** EXERCISE REQUIREMENTS **
When the line containing "With SevenNet-0 (machine-learned" is reached, include it and end there; set down verbatim every line before it, starting at the top of the records.

[Records drawn from a dataset]
§ §
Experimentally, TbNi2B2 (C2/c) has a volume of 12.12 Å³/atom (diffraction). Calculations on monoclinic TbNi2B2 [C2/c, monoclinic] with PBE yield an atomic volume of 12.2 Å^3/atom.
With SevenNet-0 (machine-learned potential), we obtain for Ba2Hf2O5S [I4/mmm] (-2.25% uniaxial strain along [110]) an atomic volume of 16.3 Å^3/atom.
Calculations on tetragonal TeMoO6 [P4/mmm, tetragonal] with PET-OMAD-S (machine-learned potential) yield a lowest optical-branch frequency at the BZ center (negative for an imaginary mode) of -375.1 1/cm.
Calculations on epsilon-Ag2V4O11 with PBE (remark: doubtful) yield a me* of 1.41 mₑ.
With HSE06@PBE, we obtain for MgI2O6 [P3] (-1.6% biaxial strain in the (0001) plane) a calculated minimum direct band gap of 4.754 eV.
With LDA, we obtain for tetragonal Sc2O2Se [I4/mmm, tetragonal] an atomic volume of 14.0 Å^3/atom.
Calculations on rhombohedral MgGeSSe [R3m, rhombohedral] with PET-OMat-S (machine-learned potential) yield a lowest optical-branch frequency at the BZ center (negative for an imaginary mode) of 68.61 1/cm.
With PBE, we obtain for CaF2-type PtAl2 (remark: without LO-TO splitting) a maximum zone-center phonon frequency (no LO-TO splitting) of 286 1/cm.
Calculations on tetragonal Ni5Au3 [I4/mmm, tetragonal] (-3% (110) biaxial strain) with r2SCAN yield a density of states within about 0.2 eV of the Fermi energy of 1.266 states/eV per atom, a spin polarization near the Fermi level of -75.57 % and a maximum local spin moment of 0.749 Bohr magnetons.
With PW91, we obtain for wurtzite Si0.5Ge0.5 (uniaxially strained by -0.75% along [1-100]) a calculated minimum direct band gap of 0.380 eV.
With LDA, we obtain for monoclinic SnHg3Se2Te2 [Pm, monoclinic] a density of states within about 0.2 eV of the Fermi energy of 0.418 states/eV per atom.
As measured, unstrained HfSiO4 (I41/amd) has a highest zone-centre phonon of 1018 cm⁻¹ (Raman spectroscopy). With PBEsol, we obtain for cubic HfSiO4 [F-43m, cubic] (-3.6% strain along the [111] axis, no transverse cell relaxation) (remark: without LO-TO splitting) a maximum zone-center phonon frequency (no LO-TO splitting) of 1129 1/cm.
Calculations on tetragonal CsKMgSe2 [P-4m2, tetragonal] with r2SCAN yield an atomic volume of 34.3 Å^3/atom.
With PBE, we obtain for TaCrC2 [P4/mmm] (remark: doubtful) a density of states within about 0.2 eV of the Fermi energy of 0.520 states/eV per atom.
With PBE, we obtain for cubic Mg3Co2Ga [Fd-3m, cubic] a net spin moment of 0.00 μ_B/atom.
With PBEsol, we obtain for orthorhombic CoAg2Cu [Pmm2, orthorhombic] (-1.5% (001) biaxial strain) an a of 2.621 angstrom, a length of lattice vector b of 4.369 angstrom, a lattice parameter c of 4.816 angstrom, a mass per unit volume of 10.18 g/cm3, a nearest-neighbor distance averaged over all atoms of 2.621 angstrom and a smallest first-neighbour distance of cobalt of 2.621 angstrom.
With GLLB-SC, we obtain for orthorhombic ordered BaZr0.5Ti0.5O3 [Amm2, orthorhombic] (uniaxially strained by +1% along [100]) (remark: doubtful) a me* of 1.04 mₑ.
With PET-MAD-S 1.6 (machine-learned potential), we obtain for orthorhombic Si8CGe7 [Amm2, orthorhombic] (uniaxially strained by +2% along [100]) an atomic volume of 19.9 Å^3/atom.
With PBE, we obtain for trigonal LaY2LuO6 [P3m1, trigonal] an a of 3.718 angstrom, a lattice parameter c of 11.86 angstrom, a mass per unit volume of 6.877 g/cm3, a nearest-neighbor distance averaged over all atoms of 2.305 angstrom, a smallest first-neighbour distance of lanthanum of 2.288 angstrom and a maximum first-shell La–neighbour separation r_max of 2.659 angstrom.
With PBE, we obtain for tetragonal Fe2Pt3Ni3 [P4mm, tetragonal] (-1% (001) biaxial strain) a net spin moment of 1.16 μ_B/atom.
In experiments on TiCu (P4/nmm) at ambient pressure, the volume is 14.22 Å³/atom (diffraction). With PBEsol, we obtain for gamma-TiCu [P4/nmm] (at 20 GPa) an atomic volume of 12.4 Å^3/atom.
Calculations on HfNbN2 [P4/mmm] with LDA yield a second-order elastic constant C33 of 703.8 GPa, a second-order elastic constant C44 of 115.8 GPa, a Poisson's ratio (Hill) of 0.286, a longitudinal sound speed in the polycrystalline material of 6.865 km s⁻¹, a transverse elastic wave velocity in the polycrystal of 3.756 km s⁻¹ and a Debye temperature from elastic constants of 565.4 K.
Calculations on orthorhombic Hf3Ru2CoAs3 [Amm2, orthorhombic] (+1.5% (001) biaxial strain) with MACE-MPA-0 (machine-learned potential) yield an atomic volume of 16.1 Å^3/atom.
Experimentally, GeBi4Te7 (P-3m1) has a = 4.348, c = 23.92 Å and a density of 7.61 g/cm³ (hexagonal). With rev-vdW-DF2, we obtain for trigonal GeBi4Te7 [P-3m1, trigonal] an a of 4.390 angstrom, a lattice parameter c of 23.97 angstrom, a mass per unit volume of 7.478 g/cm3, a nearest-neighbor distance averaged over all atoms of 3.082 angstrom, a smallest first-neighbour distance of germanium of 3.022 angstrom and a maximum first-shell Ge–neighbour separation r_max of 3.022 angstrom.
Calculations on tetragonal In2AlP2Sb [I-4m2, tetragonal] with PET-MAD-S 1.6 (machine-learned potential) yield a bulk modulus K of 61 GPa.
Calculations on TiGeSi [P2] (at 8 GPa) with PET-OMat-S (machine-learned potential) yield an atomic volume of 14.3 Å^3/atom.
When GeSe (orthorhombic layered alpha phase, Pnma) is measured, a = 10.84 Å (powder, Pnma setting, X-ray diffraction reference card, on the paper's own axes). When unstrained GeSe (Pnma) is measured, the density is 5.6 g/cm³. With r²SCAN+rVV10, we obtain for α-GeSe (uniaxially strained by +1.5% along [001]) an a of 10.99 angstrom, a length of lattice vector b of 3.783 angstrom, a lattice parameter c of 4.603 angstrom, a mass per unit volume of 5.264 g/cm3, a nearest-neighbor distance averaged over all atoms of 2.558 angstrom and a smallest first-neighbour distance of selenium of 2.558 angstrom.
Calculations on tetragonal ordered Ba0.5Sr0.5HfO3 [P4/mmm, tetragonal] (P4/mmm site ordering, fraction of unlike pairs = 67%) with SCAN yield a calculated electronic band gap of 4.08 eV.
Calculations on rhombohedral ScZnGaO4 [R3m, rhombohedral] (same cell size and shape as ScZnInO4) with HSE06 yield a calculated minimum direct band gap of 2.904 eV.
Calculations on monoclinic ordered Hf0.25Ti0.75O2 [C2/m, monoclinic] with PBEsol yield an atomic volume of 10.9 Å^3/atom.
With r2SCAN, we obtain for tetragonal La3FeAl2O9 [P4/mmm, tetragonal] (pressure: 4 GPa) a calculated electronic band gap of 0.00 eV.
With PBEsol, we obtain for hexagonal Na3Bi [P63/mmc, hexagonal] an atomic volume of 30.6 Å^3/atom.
§ §
** RESULT OF THE EXERCISE **
Experimentally, TbNi2B2 (C2/c) has a volume of 12.12 Å³/atom (diffraction). Calculations on monoclinic TbNi2B2 [C2/c, monoclinic] with PBE yield an atomic volume of 12.2 Å^3/atom.
With SevenNet-0 (machine-learned potential), we obtain for Ba2Hf2O5S [I4/mmm] (-2.25% uniaxial strain along [110]) an atomic volume of 16.3 Å^3/atom.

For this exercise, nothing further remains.